Do M27 use heavy barrel? Its heavier than M4/M16 barrel but according to some sources , it uses standard barrel profile, not heavy barrel and its barrel and the HK416 D16.5RS barrel have the same barrel profile. Is M27 barrel heavier than 16,5" HK416 barrel? - Avatar896 20:06, 12 February 2013 (UTC)
- According to your source, it has the same barrel as the HK416, which is not a heavy barrel. Maybe it has to do with the HK416 barrel being heavier than M4/M16 barrels, while not being technically a "heavy" barrel. America789 (talk) 22:45, 1 March 2013 (UTC)
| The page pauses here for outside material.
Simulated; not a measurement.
{"series": "The hops that limit the travel of guests between the sites in fluorite-type NiSi2", "what_changes": "the guest", "about": "These values are gathered from the members' own records, and the series may have further members that aren't given here. A pair of members is compared in the methods that have both. The methods disagree on it if two put it in opposite orders, each by more than any stated margin, and it's otherwise too close to tell if one is within that margin. Signs are counted likewise. A percentage is null where the mean size is within the margin. Agreement between methods doesn't show that they're right.", "quantities": [{"quantity": "the migration volume, in Å³", "methods_and_checks": ["Plane-wave PAW DFT, from supercells' stresses, with each method on its own lattice. This kind missed its check against measurements. The main methods missed five measured migration volumes, all small and four of them in metals, by 93% of their mean size on average, and one in its sign. PBEsol came within 15% on average of ten activation volumes of diffusion in Cu, Ag, Au and Al, but those are mostly the vacancy's formation. Five interstitials' anisotropies at rest in bcc metals came within 4% on average, though four were measured only as one range. No compound or saddle's anisotropy was checked."], "members": [{"member": "an interstitial F", "PBEsol": 7.5, "r²SCAN": 6.9, "RPBE": 8.0}, {"member": "an interstitial O", "PBEsol": -2.7, "r²SCAN": -3.0, "RPBE": -2.5}], "agreement": {"margin": 0.7, "all methods": {"on_each_member's_sign": {"agree": 2, "disagree": 0}, "on_each_pair's_order": {"agree": 1, "disagree": 0}}, "r²SCAN against PBEsol": {"on_each_member's_sign": {"agree": 2, "disagree": 0}, "on_each_pair's_order": {"agree": 1, "disagree": 0}, "mean_difference": -0.45, "mean_absolute_difference_as_percent_of_the_mean_size": 8.8, "mean_absolute_difference_in_changes_between_members_as_percent_of_their_mean_size": 2.9}, "RPBE against PBEsol": {"on_each_member's_sign": {"agree": 2, "disagree": 0}, "on_each_pair's_order": {"agree": 1, "disagree": 0}, "mean_difference": 0.35, "mean_absolute_difference_as_percent_of_the_mean_size": 6.9, "mean_absolute_difference_in_changes_between_members_as_percent_of_their_mean_size": 2.9}}}]}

- From my reading, the barrel is the same as the 416D, which is somewhat heavier I believe... --126.96.36.199 (talk) 22:03, 26 April 2014 (UTC)
Displacement Speed ?
I believe displacement speed is how fast the soldier can get up and move from his spot. Physics tells us that a ~10 lb. rifle will enable better displacement speed than a ~22 lb. machine gun. Insert "oh, really, Einstein" comment below. Grizzly chipmunk (talk) 22:44, 31 March 2015 (UTC)
Does anyone else feel that there is a bias towards the M27 over the M249 in the article? Whenever it mentions suppressive fire the article always says how the M27 has better accuracy, ignoring the fact that while undoubtedly more accurate in inch grouping, the M249 should be able to miss just as closely? Assuming of course that an M249 can hit any standard paper target at ~100 yards/meters.
Not to mention that accurate suppressive fire is in the "close enough to count" category rather than Blaser 93 Tactical.25 MOA accuracy. Meaning the machine gun gets within a couple of feet and the sniper rifle gets within 1/4 inch.
I just mean to call into question the validity of promoting the M27's accuracy, since it is supposedly used for suppressive fire. Once again, while probably accurate, I am sure that an M249 is just as capable of putting rounds within 2 feet of a guy.
Food for thought: Does the M27 represent a shift in military theory/tactics from firepower to precision, or does firepower still have a place? It seems the M27 supporters say "accuracy over firepower" and the M249 supporters say "firepower over precision".